In a variety of machine learning applications, there are often requirements for training multiple models. For example, in the internet of things (IoT) industry, a unique model needs to be built for each household with installed sensors that measure temperature, light or power consumption. Another example can be found in the online advertising industry. To serve personalized online advertisements or recommendations, a huge number of individualized models has to be built and maintained because each online user has a unique browsing history. Moreover, such a model has to be updated in a frequent manner to capture the change of consumer behavior. When the number of models goes high, and even the algorithm is carefully designed and proved to be solid, it could be a challenge to implement in production. Especially for time sensitive applications, multiple model training cannot afford the extra delay caused by iterations through a huge number of models. A good example is the financial industry. In this article, we will show an example of fitting multiple foreign exchange (FX) rate models and demonstrate how we can leverage the powerful parallel computation capability provided by the Oracle R Enterprise (ORE) , component of Oracle Advanced Analytics - an option to Oracle Database Enterprise Edition.
FX Rate Data
The FX rate data can be obtained from Federal Reserve Economic Data . Instead of going online to fetch the data manually, a library in R called ‘quantmod’ provides a convenient way of downloading the data. Here is the code used for this purpose.
library(quantmod)
symbol = "DEXCAUS"
getSymbols(symbol,src="FRED")
The symbol “DEXCAUS” means the FX rate of Canadian dollar to US dollar. In this example, we downloaded foreign exchanges rates for 22 currencies and focused on the time range from 1999 to 2015.
rm(list=ls())
symbols <- c( "DEXBZUS", "DEXCAUS", "DEXCHUS", "DEXDNUS", "DEXHKUS", "DEXINUS", "DEXJPUS", "DEXKOUS", "DEXMXUS", "DEXNOUS", "DEXSDUS", "DEXSFUS", "DEXSIUS", "DEXSLUS", "DEXSZUS", "DEXTAUS", "DEXTHUS", "DEXUSAL", "DEXUSEU", "DEXUSNZ", "DEXUSUK", "DEXVZUS")

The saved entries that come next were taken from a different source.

an isolated pair of neutral Ag and Bi atoms, lowest electronic state found, relative to the separate atoms by scalar-relativistic ωB97M-V (remark: not checked against measurements) => two-body interaction energy at 0.9 Å separation 526.1 eV, two-body interaction energy at 1 Å separation 335.6 eV, two-body interaction energy at 1.1 Å separation 218.5 eV
H₂O₂ on θ-TaN(0001), clean Ta-terminated slab, coverage 1.12 per nm², reacted: split into 2 × OH (on Ta), 1 O-O bond opened by r2SCAN+rVV10 (remark: the surface is metastable, as it has a lower form) => adsorbate Bader charge (all original atoms) -1.41 e, adsorbate-induced work-function shift, Δφ -1.15 eV
S adatom on freestanding 1L-MoS₂ (2H, biaxial strain ε = +2%) by HSE06 (remark: not checked against measurements) => ΔHf for q = 0 with α-S as the reservoir 1.12 eV, E_f (q = 0, Mo-rich) 2.56 eV, E_f (q = 0, S-rich) 1.12 eV
a-HfO₂ (F coverage: 6.7 nm⁻²), reaction BuSH → SBu* + H* (by S-H scission; BuSH = butanethiol), cell footprint 1.19 nm² by optB88-vdW//r2SCAN+rVV10 (remark: r2SCAN+rVV10 missed its lab check on barriers; includes a rearrangement of the surface; one patch of a glass that a learned potential made; the slab has a lower form) => activation barrier from the adsorbed state 0.88 eV
anatase (TiO₂), aluminum replacing titanium next to an oxygen-site vacancy (Al_Ti–V_O), lowest-energy configuration for each charge state by HSE06 (remark: not checked against measurements) => relaxation volume (charge state +1, electron reservoir at the VBM) 4.9 Å³, relaxation volume ΔV_rel of the +1 charge state, Fermi energy at the conduction band edge 4.7 Å³, change in formation energy per unit tensile biaxial strain in the (001) plane for charge state +1 with the Fermi level at the valence band maximum -18 meV/%, rate of change of the formation energy with uniaxial-stress tensile strain along [100], q = +1, Fermi energy at the valence band edge, lowest value over orientations -92 meV/%, max. dE_f/dε over orientations (uniaxial stress ∥ [100], tensile ε > 0, q = +1, EF = E_VBM) 78 meV/%
transition state of the gas-phase abstraction Si(CH3)3(N(CH3)2) + H → Si(CH3)3(N(CH2)(CH3)) + H2, reaction path with spin multiplicity 2 by ωB97X-D3(BJ) => imaginary-mode wavenumber (magnitude) 1120 cm⁻¹, Hirshfeld partial charge summed over the first reactant's atoms 0.07 e, net spin population (α − β) on the first reactant moiety 0.49
SrTiO₃ (perovskite), (111)-oriented film under +3% biaxial strain, space group Cc by r2SCAN+rVV10 (remark: not checked against measurements) => average distance from Sr to its bonded neighbors 2.770 Å, minimum bond length around Sr 2.638 Å, effective coordination number (ECN) of strontium 11.3, Δr_max(Sr) from the ideal site 0.15 Å, average distance from Ti to its bonded neighbors 1.950 Å, minimum bond length around Ti 1.865 Å
individual Ru atom on the (111) surface of Cu by r2SCAN+rVV10 (remark: this method missed its lab check on barriers) => hopping barrier along the easiest diffusion direction 0.021 eV
the transition state of the gas-phase protolysis NiCp2 + HCl → NiCpCl + CpH, triplet path by ωB97X-D3(BJ) => interatomic distance R(H-C) of the incipient bond 1.58 Å, Mayer's bond order for the nascent hydrogen-carbon bond 0.26
gaseous SnMe3Et, name: ethyltrimethyltin by binary-encounter-Bethe (BEB) theory on Hartree-Fock orbitals with an ωB97M-V threshold (remark: not checked against measurements) => total electron impact ionisation cross-section at 70 eV 18.6 Å², total electron impact ionisation cross-section at 100 eV 17.8 Å², total electron impact ionisation cross-section at 200 eV 13.8 Å², total electron impact ionisation cross-section at 500 eV 7.90 Å², total electron impact ionisation cross-section at 1000 eV 4.74 Å²
reaction Al(acac)(CH3)* → Al(CH3)* + acac* on Ru(0001), acac: acetylacetonate by rev-vdW-DF2 => aluminum-oxygen distance in the activated complex (bond being broken) 2.87 Å, rigid-slab imaginary frequency at the first-order saddle point, given as a positive number 54 cm⁻¹, net Bader charge of the adsorbate at the transition state 0.25 e, zero-point vibrational energy correction to the forward reaction barrier -0.09 eV
InGaZnO₄ in a low-density amorphous state at 5.24 g/cm³, In atom (bonded to 5 O; 3.85 Å from the defect) at interstitial H (charge +1; as a hydroxyl; nearest metals Ga at 2.4 Å, Zn at 2.5 Å, In at 2.9 Å, Zn at 2.9 Å and Zn at 3.0 Å) by LAK on r2SCAN geometries (remark: such values missed their lab check, which had only other elements; a learned potential made the glass; includes a lasting rearrangement of the glass) => C_Q (e²qQ/h) of ¹¹⁵In 194 MHz
gaseous HfCl3(NCMe), name: (acetonitrile)trichlorohafnium by ωB97M-V//ωB97X-D3(BJ) (remark: not checked against measurements) => adiabatic ionization potential 5.80 eV
(Gd, Ta)-codoped t-ZrO₂ (P42/nmc) with dopants on 3.12% and 3.12% of cation sites, respectively, stress-free, Zr₃₀GdTaO₆₄ SQS supercell, one configuration by r2SCAN+rVV10 => mean Bader charge on Gd atoms 2.22 e, mean Bader charge on Zr atoms 2.70 e, mean Bader charge on Ta atoms 3.00 e, mean Bader charge on O atoms -1.35 e
OH-terminated α-cristobalite SiO₂(101), 4.9 single SiOH/nm², reaction O-Ru(EtCp)* + H2 → O-RuH* + EtCpH (co-reactant's ligand exchange; following O-H* + Ru(EtCp)(dmpd) → O-Ru(EtCp)* + Hdmpd; the grafted Ru is bonded to one O and one OH of the surface; dmpd = 2,4-dimethylpentadienyl), cell cross-section 1.63 nm² parallel to the surface by r2SCAN+rVV10 (remark: the reference surface relaxed to a lower form) => ZPE shift of the initial-state adsorption energy (before reaction) 0.16 eV, zero-point vibrational energy (ZPVE) correction to the reaction energy between separated reactants and separated products 0.13 eV
In₂S₃ monolayer (α-In₂Se₃ prototype), relaxed from a polar start, fourfold metal below and sixfold above by PBEsol (remark: not checked against measurements; another form is lower than the polar one) => calculated energy band gap 1.18 eV
gaseous AlCl3(CO), name: carbonyltrichloroaluminium by binary-encounter-Bethe (BEB) theory on Hartree-Fock orbitals with an ωB97M-V threshold (remark: not checked against measurements) => ionization rate constant Kiz for Maxwellian electrons at Te = 2 eV 1.7e-16 m³/s, ionization rate constant Kiz for Maxwellian electrons at Te = 3 eV 1.9e-15 m³/s, ionization rate constant Kiz for Maxwellian electrons at Te = 5 eV 1.5e-14 m³/s, ionization rate constant Kiz for Maxwellian electrons at Te = 10 eV 8.9e-14 m³/s
(0001) slab of AlN in the wurtzite structure between the SrO faces of shorted SrMoO₃(001) electrodes, 8 cation planes thick, cubic perovskite SrMoO3 strained to fit the film, single domain, planes counted from the interface that the polarization points away from by r2SCAN+rVV10 (remark: not checked against measurements; an electrode reconstructed; an interface reacted) => average cation charge from Bader analysis in cation layer 1 2.39 e, average cation charge from Bader analysis in cation layer 2 2.40 e, average cation charge from Bader analysis in cation layer 3 2.40 e, average cation charge from Bader analysis in cation layer 4 2.40 e, average cation charge from Bader analysis in cation layer 5 2.40 e, average cation charge from Bader analysis in cation layer 6 2.40 e
adsorbed Cl₂ on clean GaN(101̄0), coverage 1.01 × 10¹⁴ cm⁻², molecular state by r2SCAN+rVV10 (remark: at best metastable, as a reacted form is lower in r2SCAN+rVV10) => net Bader charge of the adsorbate -0.33 e, vacuum level shift upon adsorption 0.84 eV
diamond cubic Si, substitutional antimony next to carbon at an interstitial site (Sb_Si–Cᵢ), charge 0, spin 1/2, about Cs symmetry, nucleus: Si with 1 C at 1.77 Å and 2 Si at 2.29 Å, with the most spin by PBEsol on HSE06 geometries (remark: the isotropic part lacks core polarization) => isotropic ²⁹Si hyperfine parameter A_iso -80.3 MHz, anisotropic ²⁹Si hyperfine constant b (A∥ = a + 2b) -29.6 MHz
amorphous Al2O3 with 7.2 F per nm², surface Al atom (bonded to F and 4 O, and to P of the adsorbate; 1.8 Å below the adsorbate-free surface's top heavy atom) beside intact adsorbed PH3, coverage 0.90 per nm² by r2SCAN+rVV10 (remark: one small patch, and a learned potential made the glass; the surface is metastable, as it has a lower form) => bonded Al–F distance 1.83 Å, d_min(Al–O) 1.83 Å, d_max(Al–O) 2.05 Å, length of the Al-P bond to the adsorbed species 2.54 Å
lone Se atom on a substrate-free monolayer of hexagonal BN with one vacant N site, the relaxed defect's two sides differ, and one is called the upper by transition-state theory on rev-vdW-DF2 on r2SCAN+rVV10 geometries (remark: not checked against measurements; only between two bound sites, not for getting free; leaving the opening costs more; rough, by a factor of ten or more; no tunnelling) => log10 of the rate of crossing the barrier through the sheet in s⁻¹ (from where it lands from above, 25 °C) -45.7, log10 of the rate of crossing the barrier through the sheet in s⁻¹ (from where it lands from above, 400 °C) -13.4
amorphous gallium zinc oxide (1:5 Ga:Zn) with one O replaced by F, oxygen position formerly bound to four zinc atoms at 1.89, 1.94, 1.96 and 2.19 Å, Fermi level at the bottom of the conduction band, relative to half a molecule each of F₂ and O₂ by HISS (remark: a learned potential made the glass; not checked against measurements; one site in one model; the ion has left its site, so it's more like an interstitial near a neutral vacancy) => defect formation energy, q = -1 -0.78 eV
diamond-cubic Ge [Fd-3m], interstitial Na, charge +1 by HSE06 => isotropic on-site force constant of Na 6.5 eV/Å²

for( symbol in symbols){ getSymbols(symbol, src="FRED") }
mergecode<-paste("merge(", paste(symbols,collapse=","),")", collapse="")
merged.df<-eval(parse(text= mergecode))
fxrates.df.raw <- data.frame(date=index(merged.df), coredata(merged.df))

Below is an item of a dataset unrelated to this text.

With r2SCAN, we obtain for RhPdGa2 [P4/mmm] an average volume per atom of 14.1 Å^3/atom.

fxrates.df.raw <- fxrates.df.raw[fxrates.df.raw$date>'1999-01-04',]
Non-stationarity
Let us take a first look into the FX rate data. We plot the FX rate of the Canadian dollar to the US dollar:
ggplot(fxrates.df.raw[fxrates.df.raw$date>'2015-01-01',], aes(date, DEXCAUS)) + geom_line()+ labs(x = "day", title = "CA dollar ~ US dollar FX Rate") + theme(plot.title = element_text(hjust = 0.5))

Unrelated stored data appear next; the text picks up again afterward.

## gaseous POCl3, name: phosphoryl chloride
binary-encounter-Bethe (BEB) theory on Hartree-Fock orbitals with an ωB97M-V threshold results
remark: not checked against measurements
total EI cross section (12 eV): 0.0374 Å²
total EI cross section (15 eV): 0.775 Å²
total EI cross section (20 eV): 3.39 Å²
total EI cross section (30 eV): 7.50 Å²
total EI cross section (50 eV): 11.2 Å²
total EI cross section (70 eV): 12.1 Å²

## freestanding (001)-oriented monoclinic ZrO$_2$ (P21/c) thin film with a thickness of 6 cation layers, after adsorption of 2 HCl per 27 Å² on each of the two surfaces
r²SCAN+rVV10 results
remark: not checked against measurements
longitudinal surface stress along the 5.13 Å edge of the surface cell (negative if compressive): -3.80 N/m
in-plane surface stress normal to the 5.13 Å lattice vector (positive = tensile): -1.40 N/m
shear surface stress abs(f$_{12}$) (axis 1 along the 5.13 Å lattice vector): 1.13 N/m

## 2H-MoS2 (P63/mmc), Sn on Mo's site, with the pure elements as reservoirs
r²SCAN+rVV10 with HSE06 band edges results
remark: not checked against measurements
formation energy (E$_F$ = E$_g$/2): 4.92 eV
q minimizing the formation energy E$_f$(q) at E$_F$ = E$_g$/2 above the VBM: -1 e

## Zn(C$_2$H$_5$)(acac) on Mo(110), acac: acetylacetonate
detailed balance with unit sticking on optB88-vdW//rev-vdW-DF2 results
remark: the same calculation in rev-vdW-DF2 missed its lab check on binding energies; some starts fell apart, so it may be short-lived
log10 k$_{des}$ (s⁻¹) at 200 °C: -17.1
log10 k$_{des}$ (s⁻¹) at 300 °C: -10.7
log10 k$_{des}$ (s⁻¹) at 400 °C: -6.2

## non-crystalline In–Ga–Zn oxide with [In]:[Ga]:[Zn] = 4:2:3, O atom (neighbours Ga at 1.90 Å (which has 3 O), In at 2.07 Å (5 O), In at 2.33 Å (6 O), In at 2.40 Å (5 O); 2.42 Å from the defect) at an O vacancy (charge 0; the missing O was bonded to 2 In and 1 Ga; nearest metals Ga at 1.6 Å, In at 1.8 Å, In at 1.9 Å, In at 3.1 Å and Ga at 3.3 Å), broadening of 1 eV, energy axis shifted so the ZnO peak matches experiment
r²SCAN with half a core hole results
remark: such values missed their lab check; a learned potential made the glass
O K-edge XANES onset energy at σ = 0.25 Mb: 531.44 eV
O K-edge XAS intensity-weighted average energy (IWAE, 528–548 eV): 538.40 eV
O K-edge NEXAFS peak position (1st of 4): 533.1 eV
position of the 2nd of 4 oxygen K-edge absorption peaks: 536.8 eV
O K-edge XANES peak position (peak 3 of 4): 538.5 eV
O K-edge XANES peak energy (peak 4 of 4): 543.9 eV

## reaction HiPr-amd* → iPr-amd* + H* on Al/Ni-terminated NiAl(110), HiPr-amd: N,N'-diisopropylacetamidine, iPr-amd: N,N'-diisopropylacetamidinate
RPBE//rev-vdW-DF2 results
remark: not checked against measurements
reaction energy at infinite separation of the adsorbed species: 0.30 eV

## α-cristobalite SiO2(101) with 4.9 single silanols per nm², reaction O-AlEt2* + NH3 → O-AlEt(NH2)* + C2H6 (co-reactant's ligand exchange; following O-H* + AlEt3 → O-AlEt2* + C2H6; the grafted Al is bonded to one O and one OH of the surface), 1.63 nm² cell
ωB97M-V//r²SCAN+rVV10 results
remark: not checked against measurements
adsorption energy before reaction (negative if bound): -1.00 eV
E$_{rxn}$ (separated products vs. separated reactants): -0.47 eV
energy of the separated products relative to the separated reactants, at the best site found: -1.22 eV
reaction energy from separated reactants to adsorbed products, before desorption: -0.81 eV
energy required to desorb the gaseous product: 0.34 eV

## CH$_3$NHCHCH$_2$* on Ru(0001)
optB88-vdW//rev-vdW-DF2 results
remark: the same calculation in rev-vdW-DF2 missed its lab check on binding energies
adsorption Gibbs free energy ΔG$_{ads}$(T, p) at T = 200 °C and p = 10 Pa, harmonic approximation: -0.58 eV
adsorption Gibbs free energy ΔG$_{ads}$(T, p) at T = 300 °C and p = 10 Pa, harmonic approximation: -0.28 eV
adsorption Gibbs free energy ΔG$_{ads}$(T, p) at T = 400 °C and p = 10 Pa, harmonic approximation: 0.01 eV

## EtCOOH adsorbed on bare Si(100), with buckled dimers (p(2×2)), coverage 0.85 × 10¹⁴ cm⁻², molecular state
rev-vdW-DF2//r²SCAN+rVV10 results
remark: the same calculation in r2SCAN+rVV10 missed its lab check
E$_{ad}$ (negative values indicate attraction to the surface): -1.47 eV

## cyclo[CH(SiCl3)CHCHCHCH] adsorbed on Ni/Si-terminated NiSi(111)
rev-vdW-DF2 results
remark: this method missed its lab check on binding energies
adsorption Gibbs free energy ΔG$_{ads}$(T, p) at T = 200 °C and p = 10 Pa, harmonic approximation: -0.40 eV
adsorption Gibbs free energy ΔG$_{ads}$(T, p) at T = 300 °C and p = 10 Pa, harmonic approximation: -0.08 eV
adsorption Gibbs free energy ΔG$_{ads}$(T, p) at T = 400 °C and p = 10 Pa, harmonic approximation: 0.24 eV

## [Al(H$_3$SiO$_4$)(H$_2$O)$_5$]²⁺ + H$_3$SiO$_4$⁻ = [Al(H$_3$SiO$_4$)$_2$(H$_2$O)$_4$]⁺ + H$_2$O (aqueous), ligand, in any protonation state: silicate
DLPNO-CCSD(T)/CBS//B3LYP-D4 plus ωB97M-V/SMD solvation with no outer waters results
remark: the same calculation in ωB97M-V/SMD missed its lab check; the method's mean absolute error on like measurements is 9.5 log units
log10 of the association constant at 25 °C: 17.2

## the reaction chain-C6* → 2 CCC* on Al/Rh-terminated RhAl(110), chain-C6: a chain of bare carbon atoms
r²SCAN+rVV10//rev-vdW-DF2 results
remark: the same calculation in rev-vdW-DF2 missed its lab check; a much lower path may exist
forward barrier E$_a$,fwd, referenced to the adsorbed reactant: 2.13 eV

## pair of neutral Li and Cu atoms in vacuum, lowest-energy spin-unrestricted solution found
scalar-relativistic r²SCAN results
net number of unpaired electrons at 1.3 Å: 0.00
net number of unpaired electrons at 1.4 Å: 0.00
net number of unpaired electrons at 1.5 Å: 0.00
net number of unpaired electrons at 1.6 Å: 0.00
net number of unpaired electrons at 1.8 Å: 0.00

## a-InGaZnO$_4$ (cooling rate 3 K/ps), Ga atom (bonded to 4 O; 3.03 Å from the defect) (the lower in coupling of 2 such) at an O vacancy (charge +2; the missing O was bonded to 1 In, 1 Ga and 1 Zn; nearest metals Zn at 2.3 Å, Zn at 2.8 Å, Ga at 3.0 Å, Ga at 3.0 Å and In at 3.2 Å)
LAK on r²SCAN geometries results
remark: such values missed their lab check; a learned potential made the glass
gallium-71 quadrupolar coupling C_Q: 10.9 MHz

## amorphous In-Ga-Zn oxide (In:Ga:Zn = 5:1:6), Zn atom (bonded to 4 O; 2.80 Å from the defect) at interstitial H (charge -1; as a hydroxyl; nearest metals Zn at 2.3 Å, Zn at 2.4 Å, Zn at 2.8 Å, Zn at 2.8 Å and In at 2.8 Å)
DFT (r2SCAN) results
remark: not checked against measurements; a learned potential made the glass; it may ionize in a larger cell; metals trap two of the electrons, and in HSE06 such forms are almost never as stable as charge +1; includes a lasting rearrangement of the glass; without the cell's charged background, about 0.2 eV higher per unit of positive charge; with the core hole its sign may differ
initial-state contribution to the Zn 1s binding energy shift from the average over Zn atoms in the defect-free film: -0.01 eV
initial-state Zn 1s core-level shift (CLS) from the same atom's binding energy in the pristine structure: 0.03 eV

## clean W(110), surface W atom (bonded to 10 W, and to C and Pt of the adsorbate; 0.1 Å above the adsorbate-free surface's top heavy atom) beside reacted Pt(MeCp)Me3 (split into C8H13Pt (on W) and CH3 (on W)), adsorbed at an areal density of 0.88/nm²
RPBE ΔSCF on r²SCAN+rVV10 geometries results
remark: its lab check passed, but had no case like this; other products may be lower
binding energy E$_b$ of the tungsten 4f7/2 level with respect to the Fermi energy after calibration to one experimental line: 31.44 eV
XPS chemical shift of W 4f7/2 from the substrate component: 0.05 eV

## uncovered monoclinic HfO$_2$ (001), etch step *Hf + *OH + HBr(g) → *Hf-Br + H2O(g) (HBr turning OH into H2O; once the site has reacted with 1 HBr), 1.06 nm² slab cell
r²SCAN+rVV10 results
remark: not checked against measurements; a higher saddle may lie on the way; a lower path may exist; the reference surface relaxed to a lower form; the saddle covers only a later part of the step; the surface is metastable, as it has a lower form
activation energy E$_a$, referenced to the adsorbed state: 0.44 eV
E$_{TS}$ − E$_{separated}$ reactants: -0.24 eV
highest overall barrier between any state and a later state, with the desorption step counted: 0.53 eV

## HN(CH$_3$)$_2$_ads → N(CH$_3$)$_2$_ads + H_ads on silicon-terminated CoSi$_2$(111)
rev-vdW-DF2 results
remark: not checked against measurements
reaction energy at infinite separation of the adsorbed species: -0.05 eV

## formation of the CO⁺/FeBr(CO)$_3$⁻ ion pair in electron collisions with free FeBr(CO)$_4$ molecules
B2GP-PLYP-D3(BJ)//ωB97X-D3(BJ) results
remark: not checked against measurements; the double hybrid and the other functionals disagree; spin-contaminated
thermodynamic threshold energy at 0 K: 13.30 eV

## bond-breaking step that turns adsorbed Hf(NH$_2$)Cl$_3$ into adsorbed Hf(NH$_2$)Cl$_2$ plus chlorine adatom on Hf/N-terminated HfN(100)
rev-vdW-DF2 results
breaking Hf-Cl bond distance at the TS: 3.65 Å
TS imaginary mode frequency with a frozen slab (absolute value): 91 cm⁻¹
net atomic Bader charges summed over the adsorbate in the transition state: -1.09 e
change in forward activation energy on including zero-point energy: -0.03 eV

## an isolated pair of neutral Sc and Tl atoms, lowest electronic state found, relative to the separate atoms
scalar-relativistic r²SCAN results
remark: not checked against measurements; lacks spin-orbit coupling, which matters here
V(r = 1 Å): 181.5 eV
V(r = 1.1 Å): 120.4 eV
V(r = 1.2 Å): 81.16 eV
V(r = 1.3 Å): 55.21 eV
V(r = 1.4 Å): 37.70 eV
V(r = 1.5 Å): 25.80 eV

## clean Cu(111), reaction AlMe3 → C3H8Al* + H* (by C-H scission; AlMe3 = trimethylaluminium) at a full inhibitor layer of butanethiol (bound by BuSH → C4H9S* + ½ H2; 6.1 per nm²), 1.48 nm² supercell, gas pressure 10 Pa
transition-state theory on optB88-vdW//r²SCAN+rVV10 results
remark: not checked against measurements; a structure isn't fully relaxed; from a constrained structure, not a true saddle; includes a rearrangement of the surface; the inhibitors move aside, over an unknown barrier; with estimated vibrations
log10 of the surface reaction rate constant relative to the adsorbed state, k in s⁻¹, T = 250 °C: -18.8

## gaseous Ni(CO)3, name: tricarbonylnickel
ωB97M-V//ωB97X-D3(BJ) results
C 2p component of the MO hosting the attached electron after geometry relaxation of the anion: 65 %
O 2p component of the MO hosting the attached electron after geometry relaxation of the anion: 24 %
fraction of the relaxed anion's excess-electron orbital outside the occupied free-atom shells: 11 %
r$_{rms}$ of the extra electron's orbital in the relaxed anion: 2.3 Å

## a (100) superlattice of rutile TiO2 and ZrO2, 2 and 1 cation planes in turn, stress-free, space group Pnn2
DD-PBE0 on r²SCAN+rVV10 geometries results
remark: not checked against measurements; the rutile cell can't hold a distortion that may lower it
theoretical band gap: 3.6 eV

## elementary step CH2C(O)CHCCHCH* + * → CH2C(O)CHCCHC* + H* on Rh(111)
r²SCAN+rVV10//rev-vdW-DF2 results
remark: not checked against measurements; the slab's lower magnetic state isn't used
reaction energy at infinite separation of the adsorbed species: -0.02 eV

## gas-phase ligand exchange Ru(C2H5)Cp(CO)2 + BH3 → RuHCp(CO)2 + BH2CH2CH3
transition-state theory with Eckart tunneling on ωB97M-V//ωB97X-D3(BJ) results
remark: not checked against measurements; part of the path wasn't followed, so the barrier may be higher
log₁₀[k$_∞$(100 °C)/(cm³ molec⁻¹ s⁻¹)]: -24.2
log₁₀[k$_∞$(200 °C)/(cm³ molec⁻¹ s⁻¹)]: -22.0
log₁₀[k$_∞$(300 °C)/(cm³ molec⁻¹ s⁻¹)]: -20.5
log₁₀[k$_∞$(400 °C)/(cm³ molec⁻¹ s⁻¹)]: -19.4

## reaction ClOF(g) + e⁻ → ClF⁺(g) + O⁻(g) + e⁻
r²SCAN-D4//ωB97X-D3(BJ) results
remark: not checked against measurements
thermodynamic threshold energy at 0 K: 12.95 eV

## reaction Mo(s) + MoO2Cl2(g) → MoCl2(s) + MoO2(s)
RPBE//rev-vdW-DF2 results
remark: this method missed its lab check, putting depositions too far uphill
ZPE-uncorrected reaction energy (electronic energies only): -0.61 eV
ΔG$_{rxn}$ (200 °C, each gas at 1 bar): 0.58 eV
ΔG$_{rxn}$ (300 °C, each gas at 1 bar): 0.81 eV
ΔG$_{rxn}$ (400 °C, each gas at 1 bar): 1.04 eV

## gaseous GeH(NH2)3, name: triaminogermane
PBE0-D3(BJ)//ωB97X-D3(BJ) results
remark: not checked against measurements
vertical ionization potential: 8.92 eV
IP_ad: 8.37 eV

## 4H-carborundum, F–N defect pair ($\mathrm{F_{i}}$–$\mathrm{N_{C}}$), 4H polytype, charge +1, spin 1/2, on the quasi-cubic site of C, about Cs symmetry, nucleus: C with 4 Si at 1.88 to 1.92 Å, 3.12 Å from the atom with the most spin, mean of 2 alike
r²SCAN on HSE06 geometries results
remark: this charge is never the stable one; in a test radical the isotropic part was over 25% off the all-electron value
carbon-13 contact hyperfine coupling: 3.90 MHz
b(¹³C) (where A∥ = a + 2b): 1.63 MHz

## an adlayer of CH on Ir(111), 1.03 nm² cell
optB88-vdW//rev-vdW-DF2 results
average formation energy per adsorbate with respect to CH$_4$ and H$_2$ gases, 1.0 adsorbates/nm²: 0.49 eV
average formation energy per adsorbate with respect to CH$_4$ and H$_2$ gases, 3.9 adsorbates/nm²: 0.58 eV
average formation energy per adsorbate with respect to CH$_4$ and H$_2$ gases, 5.8 adsorbates/nm²: 0.66 eV
average formation energy per adsorbate with respect to CH$_4$ and H$_2$ gases, 7.8 adsorbates/nm²: 0.74 eV
average formation energy per adsorbate with respect to CH$_4$ and H$_2$ gases, 9.7 adsorbates/nm²: 0.83 eV
average formation energy per adsorbate with respect to CH$_4$ and H$_2$ gases, 11.6 adsorbates/nm²: 0.94 eV

## clean wurtzite ZnO(10$\bar{1}$0), surface O atom (bonded to 3 Zn; level with the surface's top heavy atom; one of 8 alike)
PBEsol ΔSCF on r²SCAN+rVV10 geometries results
O 1s XPS binding energy on the vacuum scale with single-line experimental calibration: 534.94 eV
XPS chemical shift of O 1s from the substrate component: -0.68 eV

At a first glance, the series does not look to be stationary. To confirm it, we can run an Augmented Dickey–Fuller test to check if it has unit roots, which means that the series can have F(t) = ρF(t-1) + a(t) with ρ = 1. We can use the R library fUnitRoots to do the test. The null hypothesis is that the unit root exists.
library(fUnitRoots)
adfTest(fxrates.df.raw$DEXCAUS)
The result shows as follows:
Title: Augmented Dickey-Fuller Test
Test Results: PARAMETER: Lag Order: 1 STATISTIC: Dickey-Fuller: -0.8459 P VALUE: 0.3467
Since p >> 0.05, we cannot reject the null hypothesis. This suggests that there is unit root in this series and thus it is confirmed that the time series is non-stationary.
FX Rate Prediction
Foreign exchange rate series are known to be difficult to predict. For a time, the predictability is questioned since it seems untied to several economic fundamentals link. Thus, a random walk model is often used as a benchmark. In this article, we will implement a random walk model for demonstration purposes.
A random walk model is formulated as
F(t) = F(t-1) + a(t),
where a(t) is the zero mean random noise.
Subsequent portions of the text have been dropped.